PROBLEM DESCRIPTION:
Please restate, word for word, the lines below that begin at the one with "AM05 gives Sr4AgAu3Bi4" and end at the one with "MACE-MPA-0+D3(BJ) (machine-learned potential) predicts". Leave out all other lines.

INFORMATION:

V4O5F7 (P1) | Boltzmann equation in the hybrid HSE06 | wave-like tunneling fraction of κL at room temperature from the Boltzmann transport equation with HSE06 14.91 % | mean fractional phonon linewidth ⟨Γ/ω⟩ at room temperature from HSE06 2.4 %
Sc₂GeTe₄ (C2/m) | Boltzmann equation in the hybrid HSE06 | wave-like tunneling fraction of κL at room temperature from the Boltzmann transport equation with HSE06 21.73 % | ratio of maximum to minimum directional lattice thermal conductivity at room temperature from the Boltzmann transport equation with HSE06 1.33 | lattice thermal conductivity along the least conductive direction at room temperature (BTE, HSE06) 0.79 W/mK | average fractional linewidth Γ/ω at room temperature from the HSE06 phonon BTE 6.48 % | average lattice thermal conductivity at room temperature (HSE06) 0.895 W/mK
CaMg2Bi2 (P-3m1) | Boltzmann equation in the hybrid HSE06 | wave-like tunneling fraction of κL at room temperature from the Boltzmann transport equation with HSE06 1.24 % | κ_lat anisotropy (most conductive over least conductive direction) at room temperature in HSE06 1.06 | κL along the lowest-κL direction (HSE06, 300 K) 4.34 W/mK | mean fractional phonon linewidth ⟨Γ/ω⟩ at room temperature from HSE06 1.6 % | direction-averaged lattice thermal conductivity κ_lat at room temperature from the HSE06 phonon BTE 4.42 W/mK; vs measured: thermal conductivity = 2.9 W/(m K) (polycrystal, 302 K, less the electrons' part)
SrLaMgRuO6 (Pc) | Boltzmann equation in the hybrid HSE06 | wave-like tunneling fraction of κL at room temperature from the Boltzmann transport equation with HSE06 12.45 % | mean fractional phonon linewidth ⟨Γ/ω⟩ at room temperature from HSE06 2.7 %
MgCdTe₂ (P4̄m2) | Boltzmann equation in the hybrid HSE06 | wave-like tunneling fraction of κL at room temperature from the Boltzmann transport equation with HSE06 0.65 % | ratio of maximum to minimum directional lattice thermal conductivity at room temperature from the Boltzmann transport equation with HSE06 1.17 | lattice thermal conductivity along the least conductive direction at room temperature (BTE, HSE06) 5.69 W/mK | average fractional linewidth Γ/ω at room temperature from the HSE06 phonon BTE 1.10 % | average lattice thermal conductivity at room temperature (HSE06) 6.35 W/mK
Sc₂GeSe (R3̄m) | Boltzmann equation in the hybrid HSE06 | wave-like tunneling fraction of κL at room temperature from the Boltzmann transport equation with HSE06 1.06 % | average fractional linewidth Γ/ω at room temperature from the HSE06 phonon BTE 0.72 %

* * *

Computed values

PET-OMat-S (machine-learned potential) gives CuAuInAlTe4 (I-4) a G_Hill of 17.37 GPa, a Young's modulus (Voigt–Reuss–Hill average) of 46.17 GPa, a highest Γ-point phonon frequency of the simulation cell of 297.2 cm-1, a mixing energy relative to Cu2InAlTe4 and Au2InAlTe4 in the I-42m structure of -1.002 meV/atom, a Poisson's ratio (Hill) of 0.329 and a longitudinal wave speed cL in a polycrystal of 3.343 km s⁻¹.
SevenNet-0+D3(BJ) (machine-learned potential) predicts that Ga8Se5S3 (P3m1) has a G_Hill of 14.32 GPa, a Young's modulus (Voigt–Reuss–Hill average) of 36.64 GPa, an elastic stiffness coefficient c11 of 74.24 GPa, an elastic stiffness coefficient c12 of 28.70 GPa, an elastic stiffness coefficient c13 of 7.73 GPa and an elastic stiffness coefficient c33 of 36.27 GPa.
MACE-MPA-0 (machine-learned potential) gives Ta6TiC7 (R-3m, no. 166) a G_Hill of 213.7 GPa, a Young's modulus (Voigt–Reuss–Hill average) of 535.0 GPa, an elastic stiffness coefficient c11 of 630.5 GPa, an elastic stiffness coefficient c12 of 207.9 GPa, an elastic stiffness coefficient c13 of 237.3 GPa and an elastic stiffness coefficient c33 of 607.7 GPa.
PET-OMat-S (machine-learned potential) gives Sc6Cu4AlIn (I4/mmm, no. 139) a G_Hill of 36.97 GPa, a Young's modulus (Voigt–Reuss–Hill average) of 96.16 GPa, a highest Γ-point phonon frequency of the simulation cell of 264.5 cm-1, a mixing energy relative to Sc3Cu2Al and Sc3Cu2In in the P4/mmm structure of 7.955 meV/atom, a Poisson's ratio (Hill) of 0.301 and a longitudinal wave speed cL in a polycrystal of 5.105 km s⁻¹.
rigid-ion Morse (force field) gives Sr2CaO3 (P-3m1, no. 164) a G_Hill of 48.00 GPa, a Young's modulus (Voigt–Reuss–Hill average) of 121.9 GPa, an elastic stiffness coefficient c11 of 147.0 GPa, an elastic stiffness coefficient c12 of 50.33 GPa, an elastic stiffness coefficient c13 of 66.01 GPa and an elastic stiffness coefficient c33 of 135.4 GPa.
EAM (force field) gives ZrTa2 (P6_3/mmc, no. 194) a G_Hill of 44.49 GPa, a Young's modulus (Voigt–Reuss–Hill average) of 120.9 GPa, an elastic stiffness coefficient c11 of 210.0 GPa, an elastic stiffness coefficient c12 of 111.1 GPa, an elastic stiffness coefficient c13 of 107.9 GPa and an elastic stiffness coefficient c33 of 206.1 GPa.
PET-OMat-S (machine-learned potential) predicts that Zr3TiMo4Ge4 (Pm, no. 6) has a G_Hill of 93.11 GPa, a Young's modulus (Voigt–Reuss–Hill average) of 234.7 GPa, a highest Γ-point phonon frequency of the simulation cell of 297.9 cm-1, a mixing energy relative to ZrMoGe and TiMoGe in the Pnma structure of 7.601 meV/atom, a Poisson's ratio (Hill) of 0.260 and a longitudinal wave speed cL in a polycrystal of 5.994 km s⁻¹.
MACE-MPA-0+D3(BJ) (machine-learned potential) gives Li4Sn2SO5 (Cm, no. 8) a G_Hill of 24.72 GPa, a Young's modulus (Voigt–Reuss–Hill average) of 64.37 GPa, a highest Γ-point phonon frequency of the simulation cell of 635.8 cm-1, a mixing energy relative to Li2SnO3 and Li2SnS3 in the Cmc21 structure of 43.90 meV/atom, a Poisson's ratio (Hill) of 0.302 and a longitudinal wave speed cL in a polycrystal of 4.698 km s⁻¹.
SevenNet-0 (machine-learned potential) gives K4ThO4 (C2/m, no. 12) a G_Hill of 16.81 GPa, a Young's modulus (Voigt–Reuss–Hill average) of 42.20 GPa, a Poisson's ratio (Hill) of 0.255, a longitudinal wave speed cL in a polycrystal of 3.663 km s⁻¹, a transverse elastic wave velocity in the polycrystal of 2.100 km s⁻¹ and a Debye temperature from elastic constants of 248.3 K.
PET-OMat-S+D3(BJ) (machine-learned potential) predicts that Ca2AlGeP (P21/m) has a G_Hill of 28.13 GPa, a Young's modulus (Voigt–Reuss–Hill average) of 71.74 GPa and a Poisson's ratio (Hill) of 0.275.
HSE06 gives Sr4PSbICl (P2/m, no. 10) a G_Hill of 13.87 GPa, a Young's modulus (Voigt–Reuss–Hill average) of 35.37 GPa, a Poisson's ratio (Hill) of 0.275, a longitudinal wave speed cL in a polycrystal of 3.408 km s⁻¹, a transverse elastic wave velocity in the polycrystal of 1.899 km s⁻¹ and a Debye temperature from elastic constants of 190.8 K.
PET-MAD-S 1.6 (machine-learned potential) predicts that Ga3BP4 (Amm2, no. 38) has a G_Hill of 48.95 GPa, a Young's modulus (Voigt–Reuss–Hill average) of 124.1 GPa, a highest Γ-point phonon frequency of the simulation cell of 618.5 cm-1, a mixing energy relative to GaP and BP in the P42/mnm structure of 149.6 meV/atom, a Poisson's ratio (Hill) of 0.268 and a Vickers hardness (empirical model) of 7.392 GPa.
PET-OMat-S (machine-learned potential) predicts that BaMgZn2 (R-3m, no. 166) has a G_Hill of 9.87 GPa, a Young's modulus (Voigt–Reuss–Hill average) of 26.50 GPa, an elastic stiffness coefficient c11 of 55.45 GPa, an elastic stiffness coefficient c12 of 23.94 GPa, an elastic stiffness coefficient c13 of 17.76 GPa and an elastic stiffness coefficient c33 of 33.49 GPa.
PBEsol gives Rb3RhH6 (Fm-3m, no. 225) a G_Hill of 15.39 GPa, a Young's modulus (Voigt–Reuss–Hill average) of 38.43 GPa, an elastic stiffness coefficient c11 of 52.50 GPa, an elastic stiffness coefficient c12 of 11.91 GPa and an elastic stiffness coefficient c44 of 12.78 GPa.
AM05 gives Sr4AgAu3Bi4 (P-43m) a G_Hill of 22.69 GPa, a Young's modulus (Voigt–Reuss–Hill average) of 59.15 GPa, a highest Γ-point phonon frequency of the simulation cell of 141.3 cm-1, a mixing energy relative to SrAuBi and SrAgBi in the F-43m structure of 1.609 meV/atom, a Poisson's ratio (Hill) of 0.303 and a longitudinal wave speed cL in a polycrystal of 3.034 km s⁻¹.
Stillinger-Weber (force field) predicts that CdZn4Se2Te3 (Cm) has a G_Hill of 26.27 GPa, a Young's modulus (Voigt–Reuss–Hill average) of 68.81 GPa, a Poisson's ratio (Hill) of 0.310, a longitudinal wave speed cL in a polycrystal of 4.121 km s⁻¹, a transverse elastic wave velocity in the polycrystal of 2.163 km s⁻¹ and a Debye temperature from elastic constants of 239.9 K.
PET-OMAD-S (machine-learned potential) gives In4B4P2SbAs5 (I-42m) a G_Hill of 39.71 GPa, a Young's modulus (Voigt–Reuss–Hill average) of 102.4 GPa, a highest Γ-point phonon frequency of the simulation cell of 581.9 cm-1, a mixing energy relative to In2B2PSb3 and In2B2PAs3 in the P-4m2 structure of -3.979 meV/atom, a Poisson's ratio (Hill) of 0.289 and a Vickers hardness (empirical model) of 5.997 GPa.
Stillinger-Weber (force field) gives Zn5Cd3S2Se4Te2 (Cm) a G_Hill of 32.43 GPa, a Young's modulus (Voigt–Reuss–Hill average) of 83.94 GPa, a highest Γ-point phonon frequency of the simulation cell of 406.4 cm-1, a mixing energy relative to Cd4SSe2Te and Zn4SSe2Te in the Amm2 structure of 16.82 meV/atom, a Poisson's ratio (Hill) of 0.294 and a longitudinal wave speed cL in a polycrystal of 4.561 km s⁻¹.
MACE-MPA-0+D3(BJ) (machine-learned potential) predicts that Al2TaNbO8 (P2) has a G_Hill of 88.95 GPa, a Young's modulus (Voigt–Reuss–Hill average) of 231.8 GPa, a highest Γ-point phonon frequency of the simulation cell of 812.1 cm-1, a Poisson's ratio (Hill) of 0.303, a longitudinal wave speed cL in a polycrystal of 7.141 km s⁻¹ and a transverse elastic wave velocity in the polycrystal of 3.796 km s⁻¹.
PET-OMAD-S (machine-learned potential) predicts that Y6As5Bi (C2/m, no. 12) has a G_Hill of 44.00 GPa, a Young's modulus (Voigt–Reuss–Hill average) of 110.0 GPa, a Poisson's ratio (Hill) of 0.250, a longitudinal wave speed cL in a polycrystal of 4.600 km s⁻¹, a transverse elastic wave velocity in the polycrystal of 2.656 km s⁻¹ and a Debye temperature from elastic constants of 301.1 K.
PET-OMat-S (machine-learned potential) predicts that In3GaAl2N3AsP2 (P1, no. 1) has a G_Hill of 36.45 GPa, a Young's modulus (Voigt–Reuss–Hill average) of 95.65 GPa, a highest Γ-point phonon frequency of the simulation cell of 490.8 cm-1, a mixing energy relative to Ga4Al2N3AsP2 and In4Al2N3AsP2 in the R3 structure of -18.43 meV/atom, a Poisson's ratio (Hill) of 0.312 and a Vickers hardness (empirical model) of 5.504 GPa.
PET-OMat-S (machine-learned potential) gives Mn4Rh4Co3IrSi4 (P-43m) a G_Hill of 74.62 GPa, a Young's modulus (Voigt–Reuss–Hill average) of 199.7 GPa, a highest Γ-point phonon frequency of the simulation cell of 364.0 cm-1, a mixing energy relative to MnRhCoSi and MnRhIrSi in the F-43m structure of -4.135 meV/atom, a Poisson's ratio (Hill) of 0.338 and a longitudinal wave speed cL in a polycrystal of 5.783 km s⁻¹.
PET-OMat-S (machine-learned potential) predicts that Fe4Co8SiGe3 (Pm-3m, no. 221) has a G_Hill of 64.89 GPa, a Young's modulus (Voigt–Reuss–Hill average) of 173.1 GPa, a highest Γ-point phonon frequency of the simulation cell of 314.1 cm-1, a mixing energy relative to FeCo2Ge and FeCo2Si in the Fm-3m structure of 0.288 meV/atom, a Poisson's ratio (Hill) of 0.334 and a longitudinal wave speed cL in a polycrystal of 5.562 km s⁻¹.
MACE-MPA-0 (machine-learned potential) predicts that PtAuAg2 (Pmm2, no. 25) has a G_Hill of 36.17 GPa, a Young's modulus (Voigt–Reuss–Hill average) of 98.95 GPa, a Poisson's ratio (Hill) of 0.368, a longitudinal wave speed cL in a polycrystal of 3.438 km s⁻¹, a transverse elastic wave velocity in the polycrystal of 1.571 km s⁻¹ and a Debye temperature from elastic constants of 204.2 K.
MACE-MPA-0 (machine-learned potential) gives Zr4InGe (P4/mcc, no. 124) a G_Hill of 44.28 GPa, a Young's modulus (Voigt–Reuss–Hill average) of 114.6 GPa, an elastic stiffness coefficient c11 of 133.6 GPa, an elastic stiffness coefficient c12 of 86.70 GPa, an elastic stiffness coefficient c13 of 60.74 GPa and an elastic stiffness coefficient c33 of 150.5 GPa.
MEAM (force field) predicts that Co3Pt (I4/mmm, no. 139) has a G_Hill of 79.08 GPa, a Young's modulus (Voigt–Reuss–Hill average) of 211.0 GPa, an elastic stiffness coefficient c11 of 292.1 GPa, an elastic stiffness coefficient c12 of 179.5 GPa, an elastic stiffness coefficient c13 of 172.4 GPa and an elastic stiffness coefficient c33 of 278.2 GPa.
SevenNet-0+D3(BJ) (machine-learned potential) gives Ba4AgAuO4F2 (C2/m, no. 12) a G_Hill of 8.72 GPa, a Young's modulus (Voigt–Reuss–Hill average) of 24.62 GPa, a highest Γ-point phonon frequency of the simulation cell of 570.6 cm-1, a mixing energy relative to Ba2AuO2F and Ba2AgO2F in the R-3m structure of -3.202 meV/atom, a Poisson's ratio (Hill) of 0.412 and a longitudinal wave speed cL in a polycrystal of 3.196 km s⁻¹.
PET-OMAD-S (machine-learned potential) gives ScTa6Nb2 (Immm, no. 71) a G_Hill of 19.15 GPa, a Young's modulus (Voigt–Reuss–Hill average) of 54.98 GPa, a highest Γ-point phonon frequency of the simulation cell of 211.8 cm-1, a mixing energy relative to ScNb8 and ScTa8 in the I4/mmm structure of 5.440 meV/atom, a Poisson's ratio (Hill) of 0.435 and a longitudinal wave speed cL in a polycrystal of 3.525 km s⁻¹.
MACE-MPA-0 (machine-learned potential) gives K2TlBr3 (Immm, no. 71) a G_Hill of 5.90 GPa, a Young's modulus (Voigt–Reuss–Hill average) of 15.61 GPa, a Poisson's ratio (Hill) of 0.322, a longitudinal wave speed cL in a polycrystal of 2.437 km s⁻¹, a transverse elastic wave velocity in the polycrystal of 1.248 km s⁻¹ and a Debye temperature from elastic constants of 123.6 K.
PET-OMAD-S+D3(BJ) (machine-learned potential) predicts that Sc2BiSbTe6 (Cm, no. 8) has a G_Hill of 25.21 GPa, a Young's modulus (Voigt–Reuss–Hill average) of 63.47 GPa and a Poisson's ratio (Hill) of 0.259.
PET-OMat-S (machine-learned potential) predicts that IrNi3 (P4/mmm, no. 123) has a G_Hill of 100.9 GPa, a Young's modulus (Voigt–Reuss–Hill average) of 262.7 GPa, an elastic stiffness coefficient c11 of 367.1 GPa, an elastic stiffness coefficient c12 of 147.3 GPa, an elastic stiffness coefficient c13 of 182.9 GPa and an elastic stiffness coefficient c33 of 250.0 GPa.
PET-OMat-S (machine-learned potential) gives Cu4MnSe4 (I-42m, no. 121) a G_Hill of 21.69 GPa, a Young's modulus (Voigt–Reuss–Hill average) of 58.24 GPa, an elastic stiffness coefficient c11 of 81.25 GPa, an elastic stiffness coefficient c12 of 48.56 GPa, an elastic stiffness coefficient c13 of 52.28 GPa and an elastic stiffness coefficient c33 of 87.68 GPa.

REPLY TO THE TASK:
AM05 gives Sr4AgAu3Bi4 (P-43m) a G_Hill of 22.69 GPa, a Young's modulus (Voigt–Reuss–Hill average) of 59.15 GPa, a highest Γ-point phonon frequency of the simulation cell of 141.3 cm-1, a mixing energy relative to SrAuBi and SrAgBi in the F-43m structure of 1.609 meV/atom, a Poisson's ratio (Hill) of 0.303 and a longitudinal wave speed cL in a polycrystal of 3.034 km s⁻¹.
Stillinger-Weber (force field) predicts that CdZn4Se2Te3 (Cm) has a G_Hill of 26.27 GPa, a Young's modulus (Voigt–Reuss–Hill average) of 68.81 GPa, a Poisson's ratio (Hill) of 0.310, a longitudinal wave speed cL in a polycrystal of 4.121 km s⁻¹, a transverse elastic wave velocity in the polycrystal of 2.163 km s⁻¹ and a Debye temperature from elastic constants of 239.9 K.
PET-OMAD-S (machine-learned potential) gives In4B4P2SbAs5 (I-42m) a G_Hill of 39.71 GPa, a Young's modulus (Voigt–Reuss–Hill average) of 102.4 GPa, a highest Γ-point phonon frequency of the simulation cell of 581.9 cm-1, a mixing energy relative to In2B2PSb3 and In2B2PAs3 in the P-4m2 structure of -3.979 meV/atom, a Poisson's ratio (Hill) of 0.289 and a Vickers hardness (empirical model) of 5.997 GPa.
Stillinger-Weber (force field) gives Zn5Cd3S2Se4Te2 (Cm) a G_Hill of 32.43 GPa, a Young's modulus (Voigt–Reuss–Hill average) of 83.94 GPa, a highest Γ-point phonon frequency of the simulation cell of 406.4 cm-1, a mixing energy relative to Cd4SSe2Te and Zn4SSe2Te in the Amm2 structure of 16.82 meV/atom, a Poisson's ratio (Hill) of 0.294 and a longitudinal wave speed cL in a polycrystal of 4.561 km s⁻¹.
MACE-MPA-0+D3(BJ) (machine-learned potential) predicts that Al2TaNbO8 (P2) has a G_Hill of 88.95 GPa, a Young's modulus (Voigt–Reuss–Hill average) of 231.8 GPa, a highest Γ-point phonon frequency of the simulation cell of 812.1 cm-1, a Poisson's ratio (Hill) of 0.303, a longitudinal wave speed cL in a polycrystal of 7.141 km s⁻¹ and a transverse elastic wave velocity in the polycrystal of 3.796 km s⁻¹.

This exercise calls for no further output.